Poetry is embarrassing and makes many people feel uncomfortable. It’s the most important thing in the world, and the least at the same time. When people start talking about poems, or slip them into books, there is a habit to apologize. If somebody asks you to read a poem of theirs, it’s often interpreted as a chore or a favor, not a gift. Most people would much rather be asked to try a new cookie recipe.

I’ve looked at studies recently that said less than 10% of the adult population regularly reads poetry on their own. It seems like work for so many, or too many riddles. Well, I like it. Or, I should say that I like some of it. It’s not uncommon for me to read through an entire book of poems and say out loud, “meh.” That’s normal.

Poems are like Hail Mary passes in football. The ball is often dropped, and the other team is then on offense. But when it’s caught it’s amazing. Most poems I read I don’t like, or don’t get, or just don’t feel. But when I find one that hits the mark, it changes me.

Part of the problem with poetry is that we don’t recognize it as such. I had a student a few years ago who went on and on about how he hated figurative language and poetry. It was stupid and pointless and nobody liked it or cared about it and it didn’t make any sense and he can’t believe that we were even going to mention it in an English class when we could just spend the whole year working on a resume. He showed up a day after one of these rants with a tattoo on his arm that said Psalm 23.

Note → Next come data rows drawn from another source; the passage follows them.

Values estimated by a neural network for materials that may not exist.

At the ML-r2SCAN+rVV10 level, Fm-3m NiSi2(111) on Pm-3m PdCu3(111) (remark: this method failed a lab check) shows an interface separation energy of 2.94 J/m².
At the ML-r2SCAN+rVV10 level, P6/mmm YSi2(10-11)/F-43m YPtSb(110) (remark: this method failed a lab check) shows an interface separation energy of 1.67 J/m².
At the ML-r2SCAN+rVV10 level, P63/m Nb3Te4(10-10)/I4/mmm WGa2(001) (remark: this method failed a lab check) shows an interface separation energy of 1.49 J/m².
According to ML-r2SCAN+rVV10, I-42d AgGaTe2(101) on I4/mmm NbGa3(001), fit 2 (remark: this method failed a lab check) has an interface separation energy of 1.38 J/m².
At the ML-r2SCAN+rVV10 level, Fm-3m Ag(111) on I-42d MgSiAs2(001) (remark: this method failed a lab check) shows an interface separation energy of 1.38 J/m².
At the ML-r2SCAN+rVV10 level, Fm-3m ScS(100)/Cmc21 MoP2(010) (remark: this method failed a lab check) shows an interface separation energy of 1.28 J/m².
At the ML-r2SCAN+rVV10 level, C2/m Zn2V2O7(021)/I-4 Cu2ZnSnS4(100) (remark: this method failed a lab check) shows an interface separation energy of 0.73 J/m².
At the ML-r2SCAN+rVV10 level, Pm-3n W(100)/I-42m Cu2CdSiTe4(001) (remark: this method failed a lab check) shows an interface separation energy of 2.53 J/m².
According to ML-r2SCAN+rVV10, R-3 NiTiO3(0001)/P6422 TaSi2(0001) (remark: this method failed a lab check) has an interface separation energy of 2.25 J/m².
According to ML-r2SCAN+rVV10, Fm-3m K2S(111) on Pmn21 Ag3AsS4(010) (remark: this method failed a lab check) has an interface separation energy of 0.31 J/m².
According to ML-r2SCAN+rVV10, Fd-3m Fe3O4(100)/P42/mnm IrO2(110) (remark: this method failed a lab check) has an interface separation energy of 2.76 J/m².
According to ML-r2SCAN+rVV10, P21/c As2S3(010)/P63/mmc WS2(0001), fit 2 (remark: this method failed a lab check) has an interface separation energy of 0.26 J/m².
According to ML-r2SCAN+rVV10, P-3m1 TiS2(0001)/I4/mmm Bi2O2Se(101), fit 3 (remark: this method failed a lab check) has an interface separation energy of 0.39 J/m².
According to ML-r2SCAN+rVV10, Fm-3m PbS(100)/Pnma NiGe(001) (remark: this method failed a lab check) has an interface separation energy of 1.03 J/m².
At the ML-r2SCAN+rVV10 level, I4/mmm Pt2Si(101)/Fd-3m YRh2(111) (remark: this method failed a lab check) shows an interface separation energy of 3.57 J/m².
According to ML-r2SCAN+rVV10, P-3m1 CaCd2Sb2(0001)/F-43m AlAs(111)A (remark: this method failed a lab check) has an interface separation energy of 1.00 J/m².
# A fitted model's guesses for materials that may not exist (not first-principles results)

When Co2SnAl2Si3O13 (P21/m) is calculated with ML-HSE06 hybrid DFT, the estimated band gap is 4.1 eV.
We ran ML-HSE06 hybrid DFT on trigonal CrFeInSe4 (P-3m1, #164) and found that its estimated band gap is 0.5 eV.
We ran ML-DD-r2SCANH with spin-orbit coupling on monoclinic Cl2H2O9Rb2 (Pm, #6) and found that its estimated band gap is 10.7 eV.
We ran ML-HSE06 hybrid DFT on tetragonal As8Mg7Na2Sn2 (P-4m2, #115) and found that its estimated band gap is 0.8 eV.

I appreciate what poems attempt, though for me they often miss. I am putting together my second poetry collection right now because I can’t not. For me, they make sense, and they are a needed catharsis, a needed attempt to arrange or categorize or engage with the world. I started taking poetry breaks the way some people take cigarette breaks. I realize this is easy to mock. Whatever. I am a better more complete person because of the time I have spent with the poetry in the Bible and the poetry of Gary Snyder, William Stafford, Allen Ginsberg, William Carlos Williams, Basho, Billy Collins and many others.